Reply to Robert Prevost:

Comments:

  1. I accept (as you note) what you call the  kalam principle to the effect that the concept of an actually infinite series (made up of determinate parts and having no first member) is self-contradictory;

    1. for the defence of this point I rest on my published statements of the argument in  The Resurrection of Theism and  The Reconstruction of the Christian Revelation Claim: I cannot improve on those formulations at present;

      1. these formulations do not rest on psychological inconceivability (as you seem to suggest), but on objective logical conceivability or possibility;

      2. your comments about conceivability and logical possibility (in relation especially to Plantinga's work) are too vague and imprecise for me to evaluate--at least they do not clearly establish the claim that a decision on logical possibility is unachievable on the issue;

    2. while you mention and comment briefly on the distinction between the concept of actually infinite series and the concept of a potentially infinite (or, as I prefer, an indefinitely extended) series, your critical arguments frequently blur this distinction;

      1. on my view, all so-called mathematically infinite series are (not actually infinite in the requisite sense, but only) potentially infinite or indefinitely extended.

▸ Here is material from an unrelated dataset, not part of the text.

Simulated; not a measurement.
{"formula": "Li2PbCdBr6", "space_group": "R3", "property": "refractive index and optical absorption", "method": {"name": "r²SCAN with spin–orbit coupling, by independent particles, with the shift that would give HSE06's gap without the coupling, and without excitons, local fields or phonons", "program": "dft", "known_error": "In our tests it missed 15 measured gaps of compounds of Tl, Pb or Bi by 0.4 eV on average, mostly too low, and eight refractive indices were 4% too high."}, "notes": ["Each transition is smeared by 0.1 eV, which limits how well an onset is placed.", "In our tests on five halides of Tl or Pb, HSE06's gap with the coupling was 0.4 to 1.0 eV narrower than the measured one.", "The remaining notes are on the crystal's structure and ground state.", "Without spin–orbit coupling, the gap in r²SCAN+rVV10 of a halide of Tl or Pb is typically about 10% too narrow.", "With spin–orbit coupling a gap in r²SCAN+rVV10 is usually too narrow, so it needn't be nearer the real one than the gap without."], "values": {"refractive_index_at_long_wavelengths": 2.06, "electronic_permittivity": 4.26, "refractive_index_at_589_nm": 2.16, "refractive_index_at_589_nm_by_polarisation": {"across c": 2.17, "along c": 2.13}, "birefringence_at_long_wavelengths": 0.035, "birefringence_at_589_nm": 0.041, "abbe_number": 15, "onset_of_direct_absorption_at_1_per_μm_eV": 3.62, "onset_above_band_gap_eV": 0.04, "onset_of_direct_absorption_at_10_per_μm_eV": 3.73, "direct_absorption_at_589_nm_per_μm": 0, "efficiency_of_an_ideal_solar_cell_0.5_μm_thick_by_direct_absorption_percent": 0.8}, "structure": {"cell": {"a": 7.019, "c": 19.165}, "sites": [["Li", "3a", 0, 0, 0], ["Li", "3a", 0, 0, 0.4967], ["Pb", "3a", 0, 0, 0.1957], ["Cd", "3a", 0, 0, 0.6908], ["Br", "9b", 0.0011, 0.3492, 0.7555], ["Br", "9b", 0.0097, 0.6204, 0.2602]], "relaxed_in": "r²SCAN+rVV10", "starting_structure": "a calculated one from the Alexandria database"}, "ground_state": {"method": "r²SCAN+rVV10", "program": "dft", "energy_above_hull_meV_per_atom": 37, "magnetic_order": "none"}, "notes_on_the_results": {"notes": ["Every transition is moved up by 0.48 eV, which without the coupling would make the least direct gap 4.12 eV, as in HSE06. The coupling narrows r²SCAN's least direct gap by 0.50 eV, to 3.14 eV, which the shift makes 3.62 eV. It narrows r²SCAN's band gap by 0.36 eV, and the same change turns the 3.95 eV in HSE06 into 3.59 eV.", "Up to 11 eV, the mean ε₂, smoothed by 0.1 eV, has peaks of 3.5 at 3.9 eV, 4.5 at 4.8 eV, 4.5 at 6.1 eV and 4.9 at 10.2 eV.", "Without the coupling, by the same functional and shift, absorption would reach 1 per μm at 4.12 eV, which is 0.17 eV above its band gap of 3.95 eV; the index at 589 nm would be 2.11; the Abbe number would be 18.7; a film's efficiency would be 0.0%."]}, "run_times": {"this_property": ["r²SCAN single point, 2 runs (10 atoms): 7 s (50 k-points) and 12 s (162 k-points) on 4 vCPUs (Intel Xeon).", "r²SCAN single point with band energies, 3 runs (10 atoms, 50 k-points): from 10 s (bands at 15 k-points) to 20 s (bands at 33 k-points) on 4 vCPUs (Intel Xeon), summing to 48 s.", "HSE06 single point with band energies (10 atoms, 25 k-points, bands at 5 k-points): 27 s on 16 vCPUs (Intel Xeon).", "r²SCAN+SOC single point with band energies (10 atoms, 50 k-points, with a search for the band edges over many further k-points): 19 s on 16 vCPUs (Intel Xeon).", "r²SCAN+SOC single point with independent-particle optics (10 atoms, 98 k-points, 2,646-point k-mesh for the optics, 182 bands): 9.9 min on 16 vCPUs (Intel Xeon).", "r²SCAN single point with independent-particle optics (10 atoms, 98 k-points, 2,646-point k-mesh for the optics, 91 bands): 1.7 min on 16 vCPUs (Intel Xeon).", "r²SCAN single point with independent-particle optics (10 atoms, 4×4×4 k-mesh, 91 bands, k·p interpolation between the k-points): 58 s on 4 vCPUs (Intel Xeon).", "Together these used 3.4 vCPU-hours."]}}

      2. your claim (following Sorabji) that no mathematically infinite set contains everything (so that it can be easily added to) is both irrelevant and not very clear:

        1. the infinite set of natural numbers does not contain everything (no bananas or classical guitars, for example), but it does contain all natural numbers--it contains all logically possible numbers entailed by the definition of the set, and no other members are even logically possible in addition;

        2. the class of all actual events is quite analogous with that of natural numbers--by definition, there are no events that could be added to it, even though it does not contain 'everything'--no essences, concepts, numbers, etc.;

        3. the concept of an actually infinite series of actual events (as defined above) is self-contradictory, since every member of it both culminates a beginningless series and also extends that series by one event;

    3. On the question of whether God's omniscient knowledge involves an actually infinite series of the objectionable kind:

      1. this is essentially Lawhead's point in the previous chapter--if you mail me a request, I will send you my comments on that chapter also;

      2. but briefly, I hold that:

        1. God's omniscience embraces only what is a logically possible object of knowledge,

        2. but there are many statable (but not conceivable) things that are not logically possible objects of knowledge--for example, the highest natural number (since by definition the set has no highest member but is indefinitely extended);

        3. if we assume that the series of actual events had a first member, but no last member, then the member which completes that series is not a logically possible object of knowledge, since by definition the series has no completing member;

        4. it is no breach of God's omniscience (or his so-called foreknowledge either) that He does not know these statable but inconceivable things, since they are not logically possible objects of knowledge;

          1. does God therefore know all actual events

          2. the answer is:

            • no--if 'all actual events' is construed as a completed unity with a determined last member;

            • yes--if 'all actual events' is interpreted distributively as any particular member or other of the series as defined.

  2. On the question of what you call 'personalism' and God's relation to time:

    1. while you frequently refer to this view approvingly (in a vague sense), your comments provide no arguments for it, but you do acknowledge that if the  kalam argument is successful, then the idea involved in 'personalism', that God is a changing being whose nature is essentially temporal but everlasting will fail;

    2. be advised that on my view also God, though essentially changeless, is nevertheless personal and involved in temporal events: precisely because God transcends both space and time (both of which are relations among contingent things), He can be fully present and operative at every point in space and time--as otherwise He could not be;

      1. if God were a spatio-temporal being in your sense, how could He be omnipresent in every spatial location or omnipercipient with respect to every temorally successive state?

      2. are you really prepared to go with all the consequences of the 'personalism' you describe?

  3. In brief conclusion:

    1. I respect and appreciate your analysis greatly;

    2. but I regard your case as inconclusive in establishing its main thrust;

    3. I further think that my comments above are an appropriate response to your criticisms.